With the recent resounding GOP victory in the mid-terms, the chances of the repeal of the essential promise of the Roth IRA – that future Congresses would respect the pledge that in return for foregoing the immediate tax deduction, investors would enjoy the tax-free growth of Roth IRAs seem a lot lower.
President Obama is probably the most progressive President we have seen in generations, whose base is likely the most willing to tolerate or even endorse tax hikes on retirement account owners in generations – but the chances of any such policy making its way through the Republican-dominated Congress for the next two years appears vanishingly small. And it is unlikely a future president will be as progressive as this one for a while.
So a big part of the downside risk of the Roth IRA – that Congress would break its promise to the American people and start taxing Roth distributions – seems to have largely evaporated for garden-variety IRAs.
We still see some risk for inherited IRAs and “jumbo” Roth IRAs of over, say, $5 million in value, however.
So this calls for a renewed consideration of the value of Roth IRAs and whether they deserve a place in your portfolio.
We believe that for most, the answer is “yes.” Here’s why:
- Tax-free retirement income. This is valuable stuff for a couple of reasons. First, it’s, well, tax-free retirement income! But above and beyond that, it doesn’t affect Social Security income. Too much taxable ordinary income and half of you Social Security benefits become taxable. But as long as the money you’re living on isn’t ordinary income, it shouldn’t affect your Social Security tax.
- Mitigation of Legislative Risk. Yes, people have worried about the risk that future Congresses would start taxing Roth income for some time. Why? They were worried about legislative risk! But the very same dynamics that could have led Congresses to taxing Roth IRAs are the same dynamics that may lead future Congresses to increasing ordinary income tax rates in the future. That is, the Treasury needs cash, and income taxes are perceived as the most efficient and fairest way to raise it. The Roth IRA is a crucial tool in hedging against the possibility that the government will increase personal tax rates on ordinary income.
- No Required Minimum Distributions. This is a biggie – especially if you are relatively well off and may well not even need the money to live on. An inherited Roth IRA is one of the best ways to pass wealth on to future generations, although the old advantages of the “stretch” Roth IRA have vanished.
- Friendly to Self-Direction. If you like to steer investment assets into relatively long-term, illiquid investments, then having to worry about RMDs every year can be a little problematic. By eliminating RMDs, you are eliminating a major headache in retirement once you turn age 70½: Scraping up the cash from your illiquid investments in, say, raw land, tax liens, tax certificates, some rental real estate and the like can be a problem when you’re scrambling to meet your RMD deadline. Roths don’t have RMD deadlines!
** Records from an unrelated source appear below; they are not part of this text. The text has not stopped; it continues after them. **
ZrMn6GaSn5 (P-6m2)

The starting structure is Materials Project mp-1215316.

VASP relaxed the atoms and the lattice in PBE, with PBE PAW potentials (Mn_pv, Ga_d, Zr_sv, Sn_d), a 520 eV cutoff, Gaussian smearing of 0.1 eV and 6×6×3 k-points along the computed cell's own vectors. The spins are collinear and spin–orbit coupling is left out, so no moment has an orbital part. An atom's moment is the part within a sphere round it, so the atoms' moments needn't add up to the cell's. In a test, such moments on V to Ni lay typically 0.2 to 0.4 μB from measured ordered moments. In a test, a search of spin orders like the one below ended with antiparallel spins for three in four known antiferromagnets, and with parallel ones for seven in eight ferromagnets.

Computing times, on virtual CPUs of a shared server
Method | k-points | Work | Runs | Total CPU time
PBE (VASP) | 6×6×3 | 1 cell of 13 atoms, relaxed | 5 | 4.9 h
A total includes any relaxation, mostly from another method's geometry, and further runs for band edges, spin states, other properties or references, whose cells and meshes can differ.

The PBE formation energy is against the pure elements, each relaxed by the same method, and has no fitted corrections. In a test on known compounds, such values lay typically 0.05 eV per atom from measured enthalpies, and over 0.18 in one case of ten. It doesn't show whether the crystal is stable against other compounds.

The crystal is hexagonal (P-6m2). Its 13-atom cell in fractional coordinates:
a, b, c = 5.343, 5.343, 8.88 Å; α, β, γ = 90°, 90°, 120°
Mn 0.9935 0.4968 0.7419
Mn 0.5032 0.4968 0.7419
Mn 0.5032 0.0065 0.7419
Mn 0.9935 0.4968 0.2581
Mn 0.5032 0.4968 0.2581
Mn 0.5032 0.0065 0.2581
Ga 0.6667 0.3333 0.5
Zr 0 0 0.5
Sn 0 0 0.8275
Sn 0 0 0.1725
Sn 0.3333 0.6667 0
Sn 0.6667 0.3333 0
Sn 0.3333 0.6667 0.5

Spin moments in μB, in the same order of atoms:
PBE: 2.34 2.34 2.34 2.34 2.34 2.34 −0.11 −0.41 −0.12 −0.12 −0.12 −0.12 −0.11

Property | Method and value
Net spin moment of the 13-atom cell | PBE gives 12.84 μB
Formation energy | PBE gives −0.118 eV/atom
Volume | PBE gives 16.89 Å³ per atom

In PBE the state given has antiparallel spins that don't cancel, and no gap or one of under 0.1 eV. Its spins started with sizes of 4 μB on Mn. The crystal was first relaxed from a start with parallel spins, and two other patterns of signs were then tried at that geometry. The first state is the one given. The nearest other had antiparallel spins that cancel, and lay 44 meV per atom of Mn above it. An order that wasn't tried may lie lower. The relaxation kept the symmetry of the atoms and their starting spins. Any distortions of under 0.02 Å were then averaged out.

Co10NiCu (P3m1)

The starting structure is that of Co (P6_3/mmc), with 1/12 of the Co replaced by Ni and 1/12 of the Co replaced by Cu in one ordered arrangement.

GPAW relaxed the cell in PBE, with GPAW's PBE PAW data sets, plane waves to 650 eV, Gaussian smearing of 0.1 eV. A copy was also relaxed with the machine-learned potential MACE-MPA-0.

Computing times, on virtual CPUs of a shared server
Method | k-points | One run
PBE (GPAW) | 14×14×1 | 11 min on 8 CPUs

- Mitigates Effects of Estate Taxes. Planning on dying wealthy? If you are sitting on a big traditional IRA, 401(k) or SEP balance, converting that money to a Roth IRA and paying taxes on that money will reduce the size of your taxable estate by whatever you pay in taxes. That increases the net amount you can pass on to your heirs.
- You can make contributions longer. Not ready to hang up your spurs at age 70½? If you’re a fan of this great George Jones song, you may want to reserve the right to keep making money and keep squirreling money away into an IRA for longer. Traditional IRA rules don’t allow you to keep contribution money to them after you turn 70½. But Roth rules do! All you need is earned income.
Is a Self-Directed Roth IRA in your future? American IRA, LLC is America’s leading authority on Self-Directed IRAs as well as 401(k)s and other retirement accounts. Our offices are in Asheville and Charlotte, North Carolina, but we work with investors from all 50 states – especially with issues arising from self-directed accounts. Visit us today at 866-7500-472(IRA) or download one or more of our exclusive guides to self-directed IRA investing at www.americanira.com. We look forward to hearing from you!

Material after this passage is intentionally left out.